### ACTION ITEM
Return the listing that follows, word for word.

### COLLECTED MATERIAL
○ ○ ○
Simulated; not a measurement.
{"formula": "ZrNiRuAl", "space_group": "F-43m", "property": "plasma frequency and Fermi velocity", "method": {"name": "r²SCAN", "program": "The DFT code and BoltzTraP2 26.3.1", "known_error": "In our tests on 28 metals, its plasma frequencies missed the measured ones by 13% in the median and were mostly too high, most of all in the magnets Fe and FeSn, at 1.7 and 2.6 times the measured."}, "notes": ["BoltzTraP2 interpolated the bands from 120 irreducible k-points. The sums over the Fermi surface are at 300 K, without spin–orbit coupling. The plasma frequency is Drude's, unscreened. All electrons are taken to have one mean free path λ, which isn't calculated. Correlations that make electrons heavier are left out.", "These are the figures of the magnetic order that is given, and can change much with that order."], "caution": "The crystal's structure or ground state is in some doubt; see the notes after the results.", "structure": {"cell": {"a": 6.193}, "sites": [["Zr", "4a", 0, 0, 0], ["Ni", "4c", 0.25, 0.25, 0.25], ["Ru", "4d", 0.75, 0.75, 0.75], ["Al", "4b", 0.5, 0.5, 0.5]], "relaxed_in": "r²SCAN", "starting_structure": "a calculated one from the Alexandria database"}, "values": {"plasma_frequency_eV": 4.07, "rms_fermi_velocity_1e5_m_per_s": 4.07, "resistivity_times_mean_free_path_1e-16_ohm_m2": 13.0, "spin_polarisation_of_current_percent": 41}, "ground_state": {"method": "r²SCAN", "program": "dft", "energy_above_hull_meV_per_atom": 71, "magnetic_order": "ferromagnetic"}, "notes_on_the_results": {"notes": ["The mean plasma frequency is 3.41 eV for the majority spin and 2.22 eV for the minority spin, which add in squares. In these sums the two spins have 0.26 and 0.31 states per eV and atom, with root-mean-square velocities of 5.07 and 3.01 × 10⁵ m/s. With one relaxation time, the current's spin polarisation is 41%, in favour of the majority spin.", "The remaining notes are on the crystal's structure and ground state.", "DFT often gives a metal weak moments that the real one lacks, so this one's may not be real."]}, "run_times": {"this_property": ["r²SCAN single point with band energies, 2 runs (4 atoms, 16×16×16 k-mesh, spin-polarised): 19 s (bands at 120 k-points) and 24 s (bands at 56 k-points) on 4 vCPUs.", "r²SCAN single point with band energies (4 atoms, 16×16×16 k-mesh, bands at 320 k-points, spin-polarised): 22 s on 16 vCPUs (Intel Xeon).", "BoltzTraP2, band interpolation and Boltzmann transport, 2 runs (4 atoms, 8 bands): 11 s (56 irreducible k-points) and 12 s (120 irreducible k-points) on 4 vCPUs (AMD EPYC).", "Together these used 10 vCPU-minutes."]}}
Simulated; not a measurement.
{"property": "formation energy and charge levels of a defect in a 2D semiconductor or insulator", "host": "monolayer GaS (GaSe type)", "formula": "GaS", "defect": "C on a site of S", "symbol": "C_S", "series": ["Atoms on a site of S, in monolayer GaS, with what is put in changing", "Monolayers with C on the site of an anion, with the host changing"], "method": "Plane-wave PAW DFT in our DFT code, on a free-standing monolayer that repeats only in its plane, with no symmetry and no vibrations. r²SCAN+rVV10 made 78 rough relaxations in a cell of 48 sites at one k-point, from different sites, remade bonds, random moves and net spins, and from the lowest neutral shapes among 120 relaxations in the learned potential PET-MAD and in another. r²SCAN+rVV10 relaxed the lowest few at each charge in the main cell of 144 sites at Γ, and HSE06, which has no dispersion here, relaxed the lowest few of those, and each charge's shape at the next. r²SCAN+rVV10 also tried HSE06's lowest. rev-vdW-DF2 relaxed only r²SCAN+rVV10's lowest, or failing that HSE06's. Each of these three functionals has its own lattice, which is held. Forces were brought under 0.025 eV/Å. The charges from −2 to +2 were tried. The screened hybrid is a single point on HSE06's structure. It is r²SCAN with a share of exact exchange that follows the sheet's calculated screening, from 15% at short range to 100% at long range. Spin–orbit coupling is only in the values that name it, which are single points with any moment along the normal. Each listed charge's lowest state in the main cell was tested by our DFT code's search for lower electronic states. A charged cell is corrected to a lone defect by our own form of the dielectric-slab correction (after Komsa and others, Phys. Rev. X 4, 031044), with r²SCAN+rVV10's static polarisabilities and the far atoms' potentials.", "lab_check_and_known_error": "This kind missed its lab check for levels, sites and ionisation energies, and passed it for the type of doping. The levels were measured by tunnelling in Mo and W dichalcogenides on substrates, while these sheets are free, and are themselves uncertain by 0.1 to 0.35 eV. With spin–orbit shifts added, HSE06's one-electron levels missed 21 measured depths by 0.30 eV on average (14% of the gap, against a mark of 10%), mostly by being shallower, and ordered 87% of clearly different pairs rightly. Its charge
○ ○ ○
### SOLUTION
Simulated; not a measurement.
{"formula": "ZrNiRuAl", "space_group": "F-43m", "property": "plasma frequency and Fermi velocity", "method": {"name": "r²SCAN", "program": "The DFT code and BoltzTraP2 26.3.1", "known_error": "In our tests on 28 metals, its plasma frequencies missed the measured ones by 13% in the median and were mostly too high, most of all in the magnets Fe and FeSn, at 1.7 and 2.6 times the measured."}, "notes": ["BoltzTraP2 interpolated the bands from 120 irreducible k-points. The sums over the Fermi surface are at 300 K, without spin–orbit coupling. The plasma frequency is Drude's, unscreened. All electrons are taken to have one mean free path λ, which isn't calculated. Correlations that make electrons heavier are left out.", "These are the figures of the magnetic order that is given, and can change much with that order."], "caution": "The crystal's structure or ground state is in some doubt; see the notes after the results.", "structure": {"cell": {"a": 6.193}, "sites": [["Zr", "4a", 0, 0, 0], ["Ni", "4c", 0.25, 0.25, 0.25], ["Ru", "4d", 0.75, 0.75, 0.75], ["Al", "4b", 0.5, 0.5, 0.5]], "relaxed_in": "r²SCAN", "starting_structure": "a calculated one from the Alexandria database"}, "values": {"plasma_frequency_eV": 4.07, "rms_fermi_velocity_1e5_m_per_s": 4.07, "resistivity_times_mean_free_path_1e-16_ohm_m2": 13.0, "spin_polarisation_of_current_percent": 41}, "ground_state": {"method": "r²SCAN", "program": "dft", "energy_above_hull_meV_per_atom": 71, "magnetic_order": "ferromagnetic"}, "notes_on_the_results": {"notes": ["The mean plasma frequency is 3.41 eV for the majority spin and 2.22 eV for the minority spin, which add in squares. In these sums the two spins have 0.26 and 0.31 states per eV and atom, with root-mean-square velocities of 5.07 and 3.01 × 10⁵ m/s. With one relaxation time, the current's spin polarisation is 41%, in favour of the majority spin.", "The remaining notes are on the crystal's structure and ground state.", "DFT often gives a metal weak moments that the real one lacks, so this one's may not be real."]}, "run_times": {"this_property": ["r²SCAN single point with band energies, 2 runs (4 atoms, 16×16×16 k-mesh, spin-polarised): 19 s (bands at 120 k-points) and 24 s (bands at 56 k-points) on 4 vCPUs.", "r²SCAN single point with band energies (4 atoms, 16×16×16 k-mesh, bands at 320 k-points, spin-polarised): 22 s on 16 vCPUs (Intel Xeon).", "BoltzTraP2, band interpolation and Boltzmann transport, 2 runs (4 atoms, 8 bands): 11 s (56 irreducible k-points) and 12 s (120 irreducible k-points) on 4 vCPUs (AMD EPYC).", "Together these used 10 vCPU-minutes."]}}
Simulated; not a measurement.
{"property": "formation energy and charge levels of a defect in a 2D semiconductor or insulator", "host": "monolayer GaS (GaSe type)", "formula": "GaS", "defect": "C on a site of S", "symbol": "C_S", "series": ["Atoms on a site of S, in monolayer GaS, with what is put in changing", "Monolayers with C on the site of an anion, with the host changing"], "method": "Plane-wave PAW DFT in our DFT code, on a free-standing monolayer that repeats only in its plane, with no symmetry and no vibrations. r²SCAN+rVV10 made 78 rough relaxations in a cell of 48 sites at one k-point, from different sites, remade bonds, random moves and net spins, and from the lowest neutral shapes among 120 relaxations in the learned potential PET-MAD and in another. r²SCAN+rVV10 relaxed the lowest few at each charge in the main cell of 144 sites at Γ, and HSE06, which has no dispersion here, relaxed the lowest few of those, and each charge's shape at the next. r²SCAN+rVV10 also tried HSE06's lowest. rev-vdW-DF2 relaxed only r²SCAN+rVV10's lowest, or failing that HSE06's. Each of these three functionals has its own lattice, which is held. Forces were brought under 0.025 eV/Å. The charges from −2 to +2 were tried. The screened hybrid is a single point on HSE06's structure. It is r²SCAN with a share of exact exchange that follows the sheet's calculated screening, from 15% at short range to 100% at long range. Spin–orbit coupling is only in the values that name it, which are single points with any moment along the normal. Each listed charge's lowest state in the main cell was tested by our DFT code's search for lower electronic states. A charged cell is corrected to a lone defect by our own form of the dielectric-slab correction (after Komsa and others, Phys. Rev. X 4, 031044), with r²SCAN+rVV10's static polarisabilities and the far atoms' potentials.", "lab_check_and_known_error": "This kind missed its lab check for levels, sites and ionisation energies, and passed it for the type of doping. The levels were measured by tunnelling in Mo and W dichalcogenides on substrates, while these sheets are free, and are themselves uncertain by 0.1 to 0.35 eV. With spin–orbit shifts added, HSE06's one-electron levels missed 21 measured depths by 0.30 eV on average (14% of the gap, against a mark of 10%), mostly by being shallower, and ordered 87% of clearly different pairs rightly. Its charge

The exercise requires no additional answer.